Sam Smith, 2017 - Last Sunday I laid aside my Seventh Day Agnostic status to perform as a navipascua – one who goes to church mainly on Christmas and Easter. I did this to share the holiday with my wife but also because I believe that one’s intellectual evaluations should not interfere excessively with cultural traditions. When someone noted a horseshoe over Einstein’s door and asked, “You don’t believe in that, do you?” the scientist responded, “Of course not, but they tell me it works.”
My own sloppy view of such matters stems in part from having
been an anthropology major. Anthropology teaches you, among other things, the
power and significance of mythology even as one is examining rationally the
culture that embraces it. Myth is universal and exists even if what it claims
doesn’t. Myth can either strengthen a culture or weaken it, but it doesn’t go
away.
I am also the product of Quaker education, a religion that
shares with existentialists the notion that action is more important than
faith. Or as I sometimes put it, I don’t give a shit what you believe; just
what you do about it,
This mushy approach towards religion has stood me in good
stead. During the 1960s, for example, I had quite a few good friends who were
priests or ministers in part because we had too many things to do together to
even talk about the possible theology behind it.
I didn’t luck out as well with my grandfather. He would be senior warden of his church for
60 years and scolded me after a service, “Young man, in the old prayer book, it
said, ‘And take thy humble confession, devotedly kneeling ON YOUR KNEES!’” I
merely had my butt on the pew. Now parishioners were taking communion while standing.

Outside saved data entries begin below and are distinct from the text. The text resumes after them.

Relaxed structures: Fm-3m Co2MnSi(110) on Pm-3m NdCd(110)

3 cells of Co2MnSi(110) on 3 of NdCd(110), with [1-1-2] along [1-11]; the film is strained by −3.0% and −3.0% in the plane and +3.3% along its normal. The learned potential PET-MAD placed the film on the substrate, for up to three pairs of terminations. DFT then relaxed up to 6 Å on each side of the interface, with the rest of the substrate held and the rest of the film rigid, and the same atoms of each slab alone.

The strained slab of Fm-3m Co2MnSi(110) alone (36 Co, 18 Mn and 18 Si atoms), relaxed in r2SCAN+rVV10:
72
Lattice="3.8227 5.4061 0 -7.6454 5.4061 0 0 0 24" pbc="T T F"
Mn -0.011 5.383 6.874
Mn -6.382 7.185 6.874
Mn -1.285 8.987 6.874
Co -3.13 2.254 7.047
Co -0.715 3.106 7.047
Co 1.966 4.056 7.047
Co -4.405 5.858 7.047
Co -1.989 6.71 7.047
Co -3.263 10.314 7.047
Si -2.56 4.482 7.067
Si 2.537 6.284 7.067
Si -3.834 8.086 7.067
Co 0.014 1.336 9.011
Mn -1.923 2.68 9.038
Si 0.626 3.581 8.969
Co -3.859 4.024 9.011
Co -1.26 4.94 9.011
Si -5.745 5.383 8.969
Co 1.238 5.826 9.011
Mn -3.197 6.284 9.038
Si -0.648 7.185 8.969
Co -5.133 7.628 9.011
Co -2.535 8.544 9.011
Mn -4.471 9.888 9.038
Co -0.655 3.129 11.02
Co 1.907 4.033 11.02
Si -2.56 4.482 11.005
Mn -0.011 5.383 11.019
Co -4.464 5.835 11.02
Si 2.537 6.284 11.005
Co -1.929 6.733 11.02
Mn -6.382 7.185 11.019
Co 0.633 7.637 11.02
Si -3.834 8.086 11.005
Mn -1.286 8.987 11.019
Co -3.204 10.338 11.02
Co -0.011 1.328 13.018
Mn -1.923 2.68 13.018
Si 0.626 3.581 13.018
Co -3.834 4.032 13.018
Co -1.285 4.933 13.018
Si -5.745 5.383 13.018
Co 1.263 5.834 13.018
Mn -3.197 6.284 13.018
Si -0.648 7.185 13.018
Co -5.108 7.636 13.018
Co -2.56 8.537 13.018
Mn -4.471 9.888 13.018
Co -0.648 3.131 15.053
Co 1.9 4.032 15.053
Si -2.56 4.482 15.053
Mn -0.011 5.383 15.053
Co -4.471 5.833 15.053
Si 2.537 6.284 15.053
Co -1.923 6.735 15.053
Mn -6.382 7.185 15.053
Co 0.626 7.636 15.053
Si -3.834 8.086 15.053
Mn -1.285 8.987 15.053
Co -3.197 10.339 15.053
Co -0.011 1.328 17.088
Mn -1.923 2.68 17.088
Si 0.626 3.581 17.088
Co -3.834 4.032 17.088
Co -1.285 4.933 17.088
Si -5.745 5.383 17.088
Co 1.263 5.834 17.088
Mn -3.197 6.284 17.088
Si -0.648 7.185 17.088
Co -5.108 7.636 17.088
Co -2.56 8.537 17.088
Mn -4.471 9.888 17.088
Relaxed crystal structures

CsPrMo2O8 (Pccm), relaxed in HSE06:
{"group": "Pccm", "cell": {"a": 5.127, "b": 9.756, "c": 8.43}, "sites": [["Cs", "2e", 0, 0, 0.25], ["Pr", "2g", 0, 0.5, 0.25], ["Mo", "4q", 0.4805, 0.3009, 0], ["O", "4q", 0.2577, 0.5736, 0], ["O", "4q", 0.3815, 0.8585, 0], ["O", "8r", 0.2716, 0.312, 0.1657]]}

BaMgMo2O8 (C2/c), relaxed in HSE06:
{"group": "C2/c", "cell": {"a": 9.92, "b": 5.703, "c": 14.374, "beta": 90.23}, "sites": [["Ba", "4e", 0, 0.0551, 0.25], ["Mg", "4a", 0, 0, 0], ["Mo", "8f", 0.1668, 0.4828, 0.623], ["O", "8f", 0.0814, 0.2154, 0.603], ["O", "8f", 0.0819, 0.2796, 0.0731], ["O", "8f", 0.1638, 0.0334, 0.412], ["O", "8f", 0.1667, 0.4608, 0.2418]]}

BaSrMo2O8 (I-4), relaxed in HSE06:
{"group": "I-4", "cell": {"a": 5.528, "c": 12.421}, "sites": [["Ba", "2b", 0, 0, 0.5], ["Sr", "2d", 0, 0.5, 0.75], ["Mo", "2a", 0, 0, 0], ["Mo", "2c", 0, 0.5, 0.25], ["O", "8g", 0.2359, 0.1168, 0.0798], ["O", "8g", 0.7698, 0.3646, 0.173]]}

BaCaMo2O8 (C2/c), relaxed in HSE06:
{"group": "C2/c", "cell": {"a": 10.285, "b": 5.875, "c": 15.104, "beta": 89.83}, "sites": [["Ba", "4e", 0, 0.0674, 0.25], ["Ca", "4a", 0, 0, 0], ["Mo", "8f", 0.1671, 0.4786, 0.6356], ["O", "8f", 0.0866, 0.2167, 0.617], ["O", "8f", 0.0856, 0.2968, 0.0835], ["O", "8f", 0.1685, 0.0352, 0.3971], ["O", "8f", 0.1618, 0.4553, 0.2475]]}

BaSrMo2O8 (C2/c), relaxed in HSE06:
{"group": "C2/c", "cell": {"a": 10.471, "b": 5.939, "c": 15.626, "beta": 89.52}, "sites": [["Ba", "4e", 0, 0.0733, 0.25], ["Sr", "4a", 0, 0, 0], ["Mo", "8f", 0.1676, 0.4751, 0.6424], ["O", "8f", 0.0901, 0.2145, 0.6245], ["O", "8f", 0.0879, 0.3072, 0.0893], ["O", "8f", 0.1701, 0.0366, 0.3885], ["O", "8f", 0.1588, 0.454, 0.25]]}

BaCaMo2O8 (C2/c), relaxed in HSE06:
{"group": "C2/c", "cell": {"a": 31.846, "b": 5.894, "c": 10.204, "beta": 108.54}, "sites": [["Ba", "8f", 0.125, 0.2127, 0.9112], ["Ca", "4c", 0.25, 0.25, 0], ["Ca", "4e", 0, 0.7623, 0.25], ["Mo", "8f", 0.068, 0.2675, 0.4971], ["Mo", "8f", 0.1821, 0.261, 0.2774], ["O", "8f", 0.0477, 0.4782, 0.9102], ["O", "8f", 0.045, 0.0289, 0.397], ["O", "8f", 0.0596, 0.2556, 0.6605], ["O", "8f", 0.1242, 0.2554, 0.5182], ["O", "8f", 0.1262, 0.2281, 0.1877], ["O", "8f", 0.1912, 0.4783, 0.8677], ["O", "8f", 0.1988, 0.0294, 0.3915], ["O", "8f", 0.208, 0.2562, 0.1497]]}

BaCaMo2O8 (I-4), relaxed in HSE06:
{"group": "I-4", "cell": {"a": 5.453, "c": 12.134}, "sites": [["Ba", "2b", 0, 0, 0.5], ["Ca", "2d", 0, 0.5, 0.75], ["Mo", "2a", 0, 0, 0], ["Mo", "2c", 0, 0.5, 0.25], ["O", "8g", 0.2394, 0.1159, 0.0825], ["O", "8g", 0.7692, 0.3531, 0.1732]]}

BaCaMo2O8 (P2/c), relaxed in HSE06:
{"group": "P2/c", "cell": {"a": 5.466, "b": 12.147, "c": 5.401, "beta": 89.13}, "sites": [["Ba", "2e", 0, 0.6311, 0.25], ["Ca", "2f", 0.5, 0.8844, 0.25], ["Mo", "2e", 0, 0.1077, 0.25], ["Mo", "2f", 0.5, 0.3524, 0.25], ["O", "4g", 0.2361, 0.0335, 0.4006], ["O", "4g", 0.1413, 0.1913, 0.0261], ["O", "4g", 0.736, 0.5627, 0.8536], ["O", "4g", 0.6176, 0.7249, 0.4983]]}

The irony of this heretic worrying about such matters was a
reminder of how tradition and myth can hang on even with a Seventh Day
Agnostic. The fact that we aim to pursue reality does not mean that we
shouldn’t have read Winnie the Pooh when we were growing up, sung hymns on
Sunday, or prayed for a friend in need. We still need some magic; we just need
to know when to call upon it and when to call 911 instead.